Thursday, August 18, 2022

#26: Throne of Glass by Sarah J. Maas

The country's greatest assassin is a teenaged girl, eventually captured and sent to a mine to serve her sentence; but a reprieve may be coming in the form of a contest to crown a new King's Champion in Sarah J. Maas' Throne of Glass.

Maas is a popular fantasy writer, and this is the first in a YA series she wrote (although I did not know it was for young adults when I picked up the audiobook).  This one is sort of a mix between Game of Thrones and The Hunger Games, in the setting of a modest D&D campaign.

Pretty much hits all the standard beats, but the protagonist is a curious one; she is a deadly assassin who actually never kills anyone in the novel, and immediately after toiling in the mines as a slave for a year begins flirting with a handsome Captain of the Guard and an even handsomer Prince.

Not a knockout for me, but Maas certainly has fans.  I listened to a good reading by Elizabeth Evans on audiobook on loan from the New Castle-Henry County Public Library in New Castle, Indiana.

Sunday, August 7, 2022

#25 The Iron Noose by Michael Bonner

A Texas Ranger reluctantly begins to chase an outlaw, and when he arrives in a town full of the outlaw's murderous relatives finds himself really over his head, in Michael Bonner's The Iron Noose.
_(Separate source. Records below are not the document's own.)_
| Compound | Space group | System | Functional | Result | measured |
|---|---|---|---|---|---|
| zincite (ZnO) | - | -0.8% biaxial strain in the (0001) plane | GLLB-SC | hole mass (harmonic mean over directions) 0.697 m_e | unstrained ZnO (wurtzite, P63mc): hole mass = 0.59 m_e |
| BP | Fm-3m | - | PET-MAD-S 1.6 (machine-learned potential) | volume 9.7 Å³ per atom | BP (F-43m): volume = 11.68 Å³/atom (diffraction) |
| LiBC | P63/mmc | - | PBEsol on HSE06 bands + SOC | hole mobility at 300 K (in the basal plane) 107.1 cm²/(V s); hole mobility at 300 K (along c) 107.7 cm²/(V s); hole mobility at 300 K (along the stress) 107.1 cm²/(V s); hole mobility at 300 K (across the stress, on average) 107.4 cm²/(V s) | - |
| Al2RuTi | F-43m | - | r2SCAN+SOC | mean electron effective mass 0.44 electron masses | - |
| rock-salt CsF | - | - | PBEsol | hole mass (harmonic mean over directions) 1.809 m_e; shear modulus (Hill average) 10.95 GPa; Young's modulus (Hill average) 28.80 GPa; elastic constant C11 50.36 GPa; elastic constant C12 13.89 GPa | shear modulus = 9.61 GPa (NaCl structure, polycrystal, 298 K, Voigt-Reuss-Hill average of single-crystal constants, from single-crystal elastic constants), Young's modulus = 25.41 GPa (NaCl structure, polycrystal, 298 K, Voigt-Reuss-Hill average of single-crystal constants, from single-crystal elastic constants), C11 = 50.8 GPa (300 K), C12 = 12.45 GPa (300 K) |
| BaHg | Pm-3m | - | PBE | volume 38.2 Å³ per atom | - |
| fluorite-type LuH2 | - | +2.25% biaxial strain in the (001) plane, other dimensions held | LDA (VWN)+SOC | computed band gap 0.00 eV | unstrained LuH2 (Fm-3m): band gap = 0 eV (a metal, no gap) |
| Zn5Sr | P6/mmm | on the lattice of SrAg5 | PBEsol | resistivity times mean free path, ρλ (along c) 10.83 10⁻¹⁶ Ω m² | - |
| Ta2W | P-3m1 | - | r2SCAN | resistivity at 300 K 13.6 μΩ cm | - |
| GaBAs2 | I-42d | - | LDA | volume 17.2 Å³ per atom | - |
| Ga3Ag2 | P-3m1 | - | PET-OMat-S (machine-learned potential) | volume 19.4 Å³ per atom | - |
| half-Heusler LiMgP | F-43m | - | PET-OMAD-S (machine-learned potential) | formation energy -0.77 eV per atom | - |
| NbSiC2 | P-4m2 | - | LDA | density of states within about 0.2 eV of the Fermi level 0.662 states/eV per atom; mean Fermi velocity 3.353 10⁵ m/s | - |
| BN | P-6m2 | -3% biaxial strain in the (0001) plane | rev-vdW-DF2 | elastic constant C11 1069 GPa; elastic constant C12 329.9 GPa; elastic constant C13 17.38 GPa; elastic constant C33 37.22 GPa; elastic constant C44 -13.12 GPa | - |
| antifluorite Rb2Se | Fm-3m | at 0.5 GPa | PBEsol+D3+SOC | hole mass (harmonic mean over directions) 2.348 m_e | - |
| CuRuTi2 | P4/mmm | - | r2SCAN | elastic Debye temperature 418.1 K | - |
| Al | Fm-3m | +1.6% biaxial strain in the (111) plane, other dimensions held | LDA | density of states within about 0.2 eV of the Fermi level 0.391 states/eV per atom; mean Fermi velocity 15.04 10⁵ m/s; Drude plasma energy (mean over directions) 12.62 eV; Drude plasma energy (in the basal plane) 12.71 eV; Drude plasma energy (along c) 12.46 eV; resistivity times mean free path, ρλ (mean over directions) 4.915 10⁻¹⁶ Ω m² | unstrained Al (Fm-3m): plasma energy = 14.8 eV, plasma energy = 14.9 eV, plasma energy = 14.98 eV, product of resistivity and mean free path = 7.6 10⁻¹⁶ Ω m² (single crystal, by Fuchs' model, residual resistivity against thickness) |
| B20 AlPt | - | at 3 GPa | PW91 | volume 14.6 Å³ per atom | - |
| beta-SrCN2 | - | -0.8% biaxial strain in the (0001) plane | PBEsol | volume 16.7 Å³ per atom | unstrained SrCN2 (R-3m): volume = 17.12 Å³/atom (293 K, diffraction) |
| zircon-type ScPO4 | I41/amd | - | PBEsol | elastic constant C33 403.1 GPa; elastic constant C44 99.00 GPa; Poisson's ratio (Hill average) 0.282; longitudinal speed of sound in a polycrystal 8.698 km/s; transverse speed of sound in a polycrystal 4.790 km/s; elastic Debye temperature 726.8 K | - |
| Sr2Bi | I4/mmm | - | LDA | volume 36.3 Å³ per atom | volume = 36.98 Å³/atom (diffraction) |
| MoW2N3 | P-6m2 | - | PBEsol | lowest optical phonon at the zone centre (negative if imaginary) 85.01 cm⁻¹ | - |
| rock-salt TiN | Fm-3m | +3.6% uniaxial strain along [001], other dimensions held | MACE-MPA-0 (machine-learned potential) | energy relative to the unstrained cell 18.05 meV/atom; uniaxial stress, positive in tension 15.65 GPa | - |
| PbSb2O6-type CaSb2O6 | - | - | PBEsol | bulk modulus 105 GPa | - |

Ranger MacLane is an unusual western character; a failed rancher who becomes a Ranger as a job, and doesn't really want to work too hard at it.  But his pride, and thirst for revenge, begins to grow, until he becomes a formidable force by the denouement.

Bonner's storytelling is unusual in most every way; it's a shame that Bonner--actually Anne Bonner Glasscock--only wrote a handful of westerns.  Colorful characters, and a plot that doesn't follow a straight line, makes her an easy favorite.
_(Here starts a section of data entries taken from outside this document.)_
| Compound | System | Method | Remark | Result |
|---|---|---|---|---|
| adsorbate-free Ru(0001) | Ru atom (in C9H9O3Ru; bonded to 7 C) of the adsorbed product of the step Ru(dmbd)(CO)3 → C9H9O3Ru* + H* (Ru(dmbd)(CO)3 dissociates at a C-H bond of one of the diene's methyls; dmbd = 2,3-dimethylbutadiene), adsorbed at an areal density of 0.99/nm² | PBEsol ΔSCF on r2SCAN+rVV10 geometries | not checked against measurements; the product may have lower forms; a charge-transfer final state, so the main line may lie higher; less sure for a transition metal in a compound | core-level Ru 3d5/2 binding-energy shift (relative to Ru bonded to 7 C in gaseous Ru(dmbd)(CO)3, after adding the adsorbate-free surface's work function) -1.00 eV |
| gaseous ScMe3 | name: trimethylscandium | ωB97M-V//ωB97X-D3(BJ) | not checked against measurements | vertical ionization potential 8.94 eV; IP_ad 8.17 eV; E(neutral) − E(anion) with both at the neutral equilibrium geometry 0.35 eV; adiabatic electron affinity EA_ad 0.53 eV; negative-ion vertical detachment energy 0.65 eV |
| Ti-N bond breaking by aqueous HCl etchant on surface-oxidized Ti nitride (surface cluster model Ti(OH)<sub>3</sub>-NH<sub>2</sub>) | microsolvated by 3 additional H2O, c(preassociated etchant) = 1 mol/L, entering ligand first adds to the metal center | LC-ωPBE-D3(BJ)/SMD//B3LYP-D4 | this method missed its lab check; includes the metal's uptake of water; the metal may hold too few waters | ΔG of the reactant complex vs. separated reactants (25 °C) -52.1 kJ mol⁻¹; ΔG of TS1 for Ti-Cl bond formation at 25 °C with respect to the separate reactants 69.2 kJ mol⁻¹; Gibbs free energy of the first intermediate (bond intact, new non-water ligand on the metal) relative to the separated reactants at 25 °C 48.7 kJ mol⁻¹; Gibbs energy ΔG at 25 °C of transition state 2 (2 hydrogen transfers) referenced to infinitely separated reactants 57.3 kJ mol⁻¹; ΔG(IM2) relative to isolated reactants (bond unbroken, new metal-bound group other than H₂O, T = 25 °C) -44.3 kJ mol⁻¹; TS3 free energy vs. free reactants (Ti-N bond rupture, 25 °C) -6.0 kJ mol⁻¹ |
| HCHO adsorption complex on OH-covered amorphous HfO<sub>2</sub>, with 6.7 OH groups/nm² | molecular adsorption, coverage 0.84 nm⁻² | rev-vdW-DF2//r2SCAN+rVV10 | not checked against measurements; one small patch, and a learned potential made the glass; at best metastable, as a reacted form is lower in r2SCAN+rVV10; a bond of the surface opens | E<sub>slab</sub>+ads − E<sub>slab</sub> − E<sub>ads</sub>,free -0.80 eV |
| Si(100)-(2×1), with one OH and one H on each dimer, and every OH on the same side of the row | C atom (in C11H24N3Zr; bonded to 3 H and N; C-N 1.45 Å; one of 2 alike) of reacted ZrCp(NMe2)3 (turned into C11H24N3Zr (with H from the slab, on O)), coverage 0.85 per nm² | PBEsol ΔSCF on r2SCAN+rVV10 geometries | not checked against measurements; other products may be lower | C 1s XPS peak shift on the binding-energy scale, referenced to the C site bonded to 3 H and N in the gas-phase ZrCp(NMe2)3 precursor -1.70 eV |
| clean copper (111) surface | reaction HfCp(NMe2)3 → Hf(NMe2)3* + C5H5* (HfCp(NMe2)3 = (cyclopentadienyl)tris(dimethylamido)hafnium), surface cell area 0.88 nm², p = 10 Pa | transition-state theory on optB88-vdW//r2SCAN+rVV10 | r2SCAN+rVV10 missed its lab check on sticking probabilities; a lower path may exist; crowded by its periodic images; the product can fall back, so it assumes a further step that takes 1 s; with estimated vibrations | lg(r<sub>net</sub> / s⁻¹) per site, competing pathways excluded, T = 150 °C -6.7; lg(r<sub>net</sub> / s⁻¹) per site, competing pathways excluded, T = 250 °C -6.5; lg(r<sub>net</sub> / s⁻¹) per site, competing pathways excluded, T = 350 °C -6.6; lg(r<sub>net</sub> / s⁻¹) per site, competing pathways excluded, T = 450 °C -7.7 |
| CHCHCHCHCH adsorbed on N/Ti-terminated TiN(100) | - | rev-vdW-DF2 | - | shortest adsorbate-to-substrate C–Ti bond distance 2.11 Å; shortest adsorbate-to-substrate H–Ti bond distance 1.99 Å; max. C-C bond length (adsorbate) 1.44 Å |
| gas-phase ion-pair formation e⁻ + Ru(EtCp)Me → RuMe⁺ + EtCp⁻ + e⁻ | - | PBE0-D3(BJ)//ωB97X-D3(BJ) | not checked against measurements; a ground state's spin is unsure | thermodynamic energy threshold E<sub>thr</sub> at 0 K 9.60 eV |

This was a blind 50-cent buy from a goodbye shelf at a used bookstore, and I couldn't be happier with it.  Read it over a few quick days camping.  Recommended to any western fan.

Monday, August 1, 2022

#24: Ride the Lawless Land by Kirk Hamilton

Yancey Bannerman and Johnny Cato are private "enforcers" for the Governor of Texas, this time dispatched to hunt a murderous gang, with a pretty but bloodthirsty survivor in tow, in Kirk Hamilton's Ride the Lawless Land, part of the Bannerman the Enforcer series.

Hamilton, really Australian writer Keith Hetherington, wrote scores of novels, many of them part of this lengthy series.

This is a pretty standard oater with familiar pacing, as Bannerman and Cato pretend to be outlaws (and dress their companion up as a boy) in a loosely-assembled and quickly-resolved plot.